* About this task
Take the line containing "Sc -1.18 -3.808 -3.776" and every line after it in the data below, and print them exactly as given, with nothing else.

* Source data

Relaxed structures: Sc3P

In Sc3P, one Sc atom in 24 (3-fold site) was replaced by Mg or Hf. All runs used one cell of 32 atoms, in which the atoms and the lattice relaxed.

Sc3P (Pnma), relaxed in r2SCAN:
{"group": "Pnma", "cell": {"a": 6.786, "b": 8.439, "c": 5.767}, "sites": [["P", "4c", 0.1267, 0.75, 0.5722], ["Sc", "4c", 0.0268, 0.25, 0.8581], ["Sc", "8d", 0.1752, 0.0505, 0.3497]]}

Sc3P (Pnma), relaxed in PBEsol:
{"group": "Pnma", "cell": {"a": 6.78, "b": 8.295, "c": 5.635}, "sites": [["P", "4c", 0.1225, 0.75, 0.5716], ["Sc", "4c", 0.0268, 0.25, 0.8679], ["Sc", "8d", 0.175, 0.0492, 0.3483]]}

Sc3P (Pnma), relaxed in r2SCAN+D3(BJ)-ATM:
{"group": "Pnma", "cell": {"a": 6.768, "b": 8.392, "c": 5.725}, "sites": [["P", "4c", 0.126, 0.75, 0.5728], ["Sc", "4c", 0.0263, 0.25, 0.8604], ["Sc", "8d", 0.1752, 0.05, 0.3497]]}

Sc3P (Pnma), relaxed in HSE06:
{"group": "Pnma", "cell": {"a": 6.742, "b": 8.469, "c": 5.793}, "sites": [["P", "4c", 0.128, 0.75, 0.5724], ["Sc", "4c", 0.0273, 0.25, 0.8535], ["Sc", "8d", 0.1756, 0.051, 0.35]]}

Hf substituting for Sc (3-fold site) in Sc3P (Pnma), 1 in 24, relaxed in r2SCAN:
32
Lattice="-6.768 -0.002 -5.7629 6.7669 0.0004 -5.7615 -0.0009 -8.4358 5.761" pbc="T T T"
Sc -1.195 -0.433 -9.49
P 0.866 -2.093 -9.053
Sc -0.165 -2.079 -6.588
P -2.525 -2.1 -5.352
P 4.237 -2.112 -5.336
Sc 0.204 -6.359 -4.903
Sc -4.563 -3.793 -4.889
Sc 2.191 -3.791 -4.892
Sc -4.587 -0.422 -4.898
Sc 2.183 -0.411 -4.938
Sc -1.187 -3.796 -3.753
Sc 5.584 -3.793 -3.753
Sc -3.194 -6.336 -3.704
Sc 3.528 -6.332 -3.674
Sc -1.201 -0.423 -3.736
P 0.852 -2.099 -3.311
P -0.834 -6.35 -2.44
Sc 3.194 -2.114 -2.072
Hf 1.206 -8.026 -2.037
Sc -5.589 -4.651 -2.015
Sc 1.183 -4.639 -2.006
Sc -3.571 -2.09 -2.05
Sc -2.185 -8.024 -0.868
Sc 4.579 -8.007 -0.857
Sc -2.21 -4.643 -0.877
Sc 4.584 -4.638 -0.861
Sc -0.191 -2.109 -0.828
P -4.24 -6.338 -0.417
P 2.527 -6.34 -0.441
Sc 0.176 -6.32 0.804
P -0.869 -6.327 3.282
Sc 1.181 -8.013 3.736

Hf substituting for Sc (3-fold site) in Sc3P (Pnma), 1 in 24, relaxed in PBEsol:
32
Lattice="-6.7636 -0.0023 -5.6321 6.7606 0.001 -5.6287 -0.0006 -8.2928 5.6294" pbc="T T T"
Sc -1.195 -0.416 -9.275
P 0.834 -2.064 -8.847
Sc -0.165 -2.041 -6.382
P -2.553 -2.068 -5.231
P 4.208 -2.077 -5.214
Sc 0.2 -6.25 -4.843
Sc -4.561 -3.745 -4.773
Sc 2.186 -3.735 -4.777
Sc -4.585 -0.407 -4.781
Sc 2.18 -0.394 -4.82
Sc -1.183 -3.744 -3.672
Sc 5.577 -3.744 -3.675
Sc -1.204 -0.405 -3.657
Sc -3.191 -6.229 -3.566
Sc 3.517 -6.226 -3.536
P 0.824 -2.062 -3.229
P -0.809 -6.24 -2.381
Sc -3.567 -2.054 -2.058
Sc 3.194 -2.078 -2.077
Hf 1.208 -7.904 -1.982
Sc -5.59 -4.56 -1.963
Sc 1.183 -4.549 -1.953
Sc -2.193 -7.896 -0.851
Sc -2.209 -4.549 -0.863
Sc 4.579 -7.879 -0.838
Sc 4.586 -4.547 -0.846
Sc -0.184 -2.071 -0.751
P -4.211 -6.224 -0.406
P 2.556 -6.225 -0.429
Sc 0.175 -6.22 0.722
P -0.843 -6.22 3.199
Sc 1.18 -7.882 3.653

Hf substituting for Sc (3-fold site) in Sc3P (Pnma), 1 in 24, relaxed in r2SCAN+D3(BJ)-ATM:
32
Lattice="-6.7516 -0.0025 -5.722 6.7492 0.0004 -5.7191 -0.0006 -8.3902 5.719" pbc="T T T"
Sc -1.194 -0.427 -9.421
P 0.858 -2.084 -8.993
Sc -0.162 -2.069 -6.527
P -2.524 -2.09 -5.309
P 4.221 -2.101 -5.292
Sc 0.197 -6.325 -4.882
Sc -4.553 -3.779 -4.855
Sc 2.185 -3.775 -4.858
Sc -4.576 -0.417 -4.865
Sc 2.177 -0.405 -4.901
Sc -3.19 -6.302 -3.664
Sc -1.184 -3.781 -3.725
Sc 5.568 -3.778 -3.725
Sc -1.199 -0.417 -3.709
Sc 3.517 -6.297 -3.638
P 0.845 -2.089 -3.291
P -0.828 -6.313 -2.418
Sc 3.189 -2.103 -2.068
Hf 1.202 -7.986 -2.022
Sc -5.576 -4.621 -2.002
Sc 1.181 -4.609 -1.992
Sc -3.559 -2.08 -2.048
Sc -2.181 -7.985 -0.861
Sc -2.206 -4.612 -0.87
Sc 4.573 -4.608 -0.854
Sc 4.567 -7.968 -0.849
Sc -0.186 -2.098 -0.809
P -4.225 -6.303 -0.42
P 2.525 -6.303 -0.44
Sc 0.171 -6.287 0.785
P -0.861 -6.293 3.263
Sc 1.179 -7.973 3.707

Hf substituting for Sc (3-fold site) in Sc3P (Pnma), 1 in 24, relaxed in HSE06:
32
Lattice="-6.721 -0.0016 -5.7922 6.7196 -0.0014 -5.7904 0.0007 -8.473 5.7891" pbc="T T T"
Sc -1.189 -0.442 -9.54
P 0.873 -2.096 -9.096
Sc -0.168 -2.095 -6.652
P -2.498 -2.107 -5.378
P 4.214 -2.122 -5.363
Sc 2.17 -0.415 -4.957
Sc 0.208 -6.385 -4.898
Sc -4.533 -3.803 -4.913
Sc 2.177 -3.804 -4.912
Sc -4.559 -0.43 -4.927
Sc -3.168 -6.366 -3.752
Sc -1.18 -3.808 -3.776
Sc 5.547 -3.803 -3.772
Sc -1.193 -0.43 -3.756
Sc 3.513 -6.36 -3.722
P 0.854 -2.11 -3.331
P -0.838 -6.378 -2.454
Sc 3.165 -2.121 -2.054
Hf 1.2 -8.059 -2.048
Sc -5.546 -4.681 -2.027
Sc 1.176 -4.669 -2.015
Sc -3.547 -2.103 -2.034
Sc -2.164 -8.055 -0.874
Sc 4.553 -8.035 -0.863
Sc -2.195 -4.671 -0.884
Sc 4.549 -4.663 -0.871
Sc -0.2 -2.12 -0.865
P -4.219 -6.371 -0.419
P 2.501 -6.371 -0.441
Sc 0.181 -6.342 0.839
P -0.869 -6.353 3.301
Sc 1.173 -8.048 3.759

* Response for this exercise
Sc -1.18 -3.808 -3.776
Sc 5.547 -3.803 -3.772
Sc -1.193 -0.43 -3.756
Sc 3.513 -6.36 -3.722
P 0.854 -2.11 -3.331
P -0.838 -6.378 -2.454
Sc 3.165 -2.121 -2.054
Hf 1.2 -8.059 -2.048
Sc -5.546 -4.681 -2.027
Sc 1.176 -4.669 -2.015
Sc -3.547 -2.103 -2.034
Sc -2.164 -8.055 -0.874
Sc 4.553 -8.035 -0.863
Sc -2.195 -4.671 -0.884
Sc 4.549 -4.663 -0.871
Sc -0.2 -2.12 -0.865
P -4.219 -6.371 -0.419
P 2.501 -6.371 -0.441
Sc 0.181 -6.342 0.839
P -0.869 -6.353 3.301
Sc 1.173 -8.048 3.759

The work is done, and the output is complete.